How Far Should Citizen Journalism Go?

As Ernst Poulsen posted, a Danish newspaper ran a photo of a couple being gunned down on the street. The photo was taken with a camera phone by a witness, not a staff photographer.

Poulsen wonders, obviously, whether the graphic photo should have run. But he raises another point that deserves as much attention:

I fear that we're not far from the day, when someone out there will be so preoccupied with taking pictures, that they forget to call for help.

It is an increasingly common idea that a bystander will be equipped to shoot such an event (or tragedy, as the case may be), and Poulsen is right to question the acceptance of it.

“Citizen journalism” in theory is not bad - it allows more input and, as the USC Annenberg Online Journalism Review puts it, is “more informal, spirited and community-based.”

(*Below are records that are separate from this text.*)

Relaxed structures: Zn(0001) on Ga2O3(010) (β-gallia structure)

The metal film is strained to fit the substrate, and the learned potential PET-MAD placed it. DFT then relaxed the substrate's upper half and the film's two nearest planes, with the rest of the film rigid.

The substrate's slab alone (48 Ga and 72 O atoms), relaxed in r2SCAN+rVV10:
120
Lattice="2.7359 -11.2608 0 10.8343 5.6304 0 0 0 28.0328" pbc="T T F"
O 1.766 -7.044 5.524
O 5.247 -6.209 5.501
O 9.691 -5.056 5.5
O 13.173 -4.218 5.524
O 0.398 -1.414 5.524
O 3.88 -0.578 5.501
O 8.323 0.575 5.5
O 11.805 1.412 5.524
O 6.191 -8.68 5.566
O 4.823 -3.049 5.566
O 8.747 -2.587 5.566
O 7.379 3.044 5.566
Ga 9.238 -6.752 5.843
Ga 3.448 -6.577 5.85
Ga 11.491 -4.686 5.849
Ga 5.703 -4.513 5.842
Ga 7.87 -1.121 5.843
Ga 2.08 -0.947 5.85
Ga 10.123 0.945 5.849
Ga 4.335 1.117 5.842
Ga 3.334 -9.616 7.02
Ga 1.966 -3.985 7.02
Ga 11.605 -1.646 7.02
Ga 10.237 3.984 7.02
Ga 6.022 -7.596 7.067
O 7.877 -6.928 7.073
O 7.062 -4.335 7.074
Ga 8.917 -3.667 7.068
Ga 4.654 -1.966 7.067
O 6.509 -1.298 7.073
O 5.694 1.295 7.074
Ga 7.549 1.963 7.068
O 4.016 -7.862 7.177
O 11.614 -6.031 7.186
O 3.324 -5.231 7.186
O 10.923 -3.4 7.177
O 2.648 -2.232 7.177
O 10.246 -0.401 7.186
O 1.956 0.399 7.186
O 9.555 2.23 7.177
O 2.425 -9.801 8.649
O 6.211 -8.763 8.649
Ga 8.857 -6.78 8.649
Ga 3.52 -6.505 8.649
O 5.509 -6.252 8.649
O 9.429 -5.008 8.649
Ga 11.418 -4.756 8.649
Ga 6.082 -4.481 8.649
O 1.057 -4.171 8.649
O 4.843 -3.133 8.649
O 8.727 -2.498 8.649
O 12.513 -1.46 8.649
Ga 7.489 -1.15 8.649
Ga 2.152 -0.875 8.649
O 4.141 -0.622 8.649
O 8.061 0.622 8.649
Ga 10.05 0.875 8.649
Ga 4.714 1.15 8.649
O 7.359 3.133 8.649
O 11.145 4.171 8.649
Ga 3.424 -9.602 10.142
Ga 5.997 -7.569 10.109
Ga 2.056 -3.972 10.142
Ga 8.941 -3.692 10.11
Ga 4.629 -1.939 10.109
Ga 11.516 -1.661 10.142
Ga 7.573 1.939 10.11
Ga 10.148 3.969 10.142
O 4.009 -7.829 10.19
O 7.834 -6.991 10.161
O 11.693 -5.901 10.191
O 3.244 -5.361 10.191
O 7.104 -4.271 10.161
O 10.928 -3.433 10.19
O 2.641 -2.199 10.19
O 6.466 -1.361 10.161
O 10.325 -0.27 10.191
O 1.877 0.269 10.191
O 5.736 1.36 10.161
O 9.56 2.198 10.19
O 6.197 -8.842 11.593
O 5.505 -6.208 11.609
O 9.433 -5.055 11.609
O 4.829 -3.212 11.593
O 8.741 -2.42 11.594
O 4.137 -0.577 11.609
O 8.065 0.575 11.61
O 7.373 3.21 11.594
O 2.464 -9.735 11.739
O 1.096 -4.104 11.739
O 12.473 -1.528 11.741
O 11.105 4.102 11.741
Ga 8.757 -6.803 11.786
Ga 3.494 -6.507 11.776
Ga 11.443 -4.757 11.776
Ga 6.18 -4.46 11.786
Ga 7.389 -1.172 11.786
Ga 2.127 -0.876 11.776
Ga 10.075 0.873 11.776
Ga 4.812 1.17 11.786
Ga 6.079 -7.494 12.923
Ga 8.858 -3.769 12.923
Ga 4.711 -1.863 12.923
Ga 7.49 1.861 12.923
Ga 3.833 -9.562 12.95
Ga 2.465 -3.932 12.95
Ga 11.103 -1.701 12.951
Ga 9.735 3.93 12.951
O 4.277 -7.859 13.281
O 7.757 -7.034 13.276
O 11.596 -5.872 13.257
O 3.343 -5.391 13.257
O 7.18 -4.227 13.276
O 10.659 -3.404 13.282
O 2.91 -2.229 13.281
O 6.389 -1.404 13.276
O 10.228 -0.241 13.257
O 1.975 0.24 13.257
O 5.812 1.404 13.276
O 9.291 2.227 13.282

The strained film alone (88 Zn atoms), relaxed in r2SCAN+rVV10:
88
Lattice="2.7359 -11.2608 0 10.8343 5.6304 0 0 0 28.0328" pbc="T T F"
Zn 3.424 -9.732 15.785
Zn 6.011 -8.964 15.785
Zn 8.597 -8.196 15.785
Zn 3.911 -7.172 15.785
Zn 6.498 -6.405 15.785
Zn 9.085 -5.637 15.785
Zn 1.812 -5.381 15.785
Zn 11.672 -4.869 15.785
Zn 4.399 -4.613 15.785
Zn 6.986 -3.845 15.785
Zn 9.572 -3.078 15.785
Zn 2.3 -2.822 15.785
Zn 12.159 -2.31 15.785
Zn 4.886 -2.054 15.785
Zn 7.473 -1.286 15.785
Zn 10.06 -0.518 15.785
Zn 2.787 -0.262 15.785
Zn 5.374 0.505 15.785
Zn 7.961 1.273 15.785
Zn 10.547 2.041 15.785
Zn 8.448 3.832 15.785
Zn 11.035 4.6 15.785
Zn 4.449 -8.608 18.071
Zn 7.035 -7.841 18.071
Zn 9.622 -7.073 18.071
Zn 2.35 -6.817 18.071
Zn 12.209 -6.305 18.071
Zn 4.936 -6.049 18.071
Zn 7.523 -5.281 18.071
Zn 10.11 -4.514 18.071
Zn 2.837 -4.258 18.071
Zn 12.696 -3.746 18.071
Zn 5.424 -3.49 18.071
Zn 8.01 -2.722 18.071
Zn 0.738 -2.466 18.071
Zn 10.597 -1.954 18.071
Zn 3.325 -1.699 18.071
Zn 5.911 -0.931 18.071
Zn 8.498 -0.163 18.071
Zn 1.225 0.093 18.071
Zn 11.085 0.605 18.071
Zn 3.812 0.861 18.071
Zn 6.399 1.628 18.071
Zn 8.985 2.396 18.071
Zn 3.42 -9.729 20.288
Zn 6.007 -8.961 20.288
Zn 8.594 -8.193 20.288
Zn 3.908 -7.17 20.288
Zn 6.495 -6.402 20.288
Zn 9.081 -5.634 20.288
Zn 1.809 -5.378 20.288
Zn 11.668 -4.866 20.288
Zn 4.395 -4.61 20.288
Zn 6.982 -3.843 20.288
Zn 9.569 -3.075 20.288
Zn 2.296 -2.819 20.288
Zn 12.155 -2.307 20.288
Zn 4.883 -2.051 20.288
Zn 7.47 -1.283 20.288
Zn 10.056 -0.516 20.288
Zn 2.784 -0.26 20.288
Zn 5.37 0.508 20.288
Zn 7.957 1.276 20.288
Zn 10.544 2.044 20.288
Zn 8.445 3.835 20.288
Zn 11.031 4.603 20.288
Zn 4.445 -8.62 22.658
Zn 7.032 -7.852 22.658
Zn 9.618 -7.084 22.658
Zn 2.346 -6.828 22.658
Zn 12.205 -6.317 22.658
Zn 4.933 -6.061 22.658
Zn 7.519 -5.293 22.658
Zn 10.106 -4.525 22.658
Zn 2.833 -4.269 22.658
Zn 12.693 -3.757 22.658
Zn 5.42 -3.501 22.658
Zn 8.007 -2.734 22.658
Zn 0.734 -2.478 22.658
Zn 10.593 -1.966 22.658
Zn 3.321 -1.71 22.658
Zn 5.908 -0.942 22.658
Zn 8.494 -0.174 22.658
Zn 1.222 0.082 22.658
Zn 11.081 0.593 22.658
Zn 3.808 0.849 22.658
Zn 6.395 1.617 22.658
Zn 8.982 2.385 22.658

That’s fine for everyday stories that don’t put people in danger - and it did prove worthwhile even in cases where people were in danger, like the London bombings. But opening the door so widely to this idea subjects ordinary people to the guilt that journalists in disastrous events have long experienced when they cover, not intervene in, tragedy.

The men and women who are trained in the profession have a hard time separating what they do while they’re journalists from what they would have done if they weren’t. Boundaries need to be established for those eyewitnesses and innocent bystanders who now have an outlet on their newspapers’ Web sites. When they pick up their phones, it should be to call 911, not to get a story.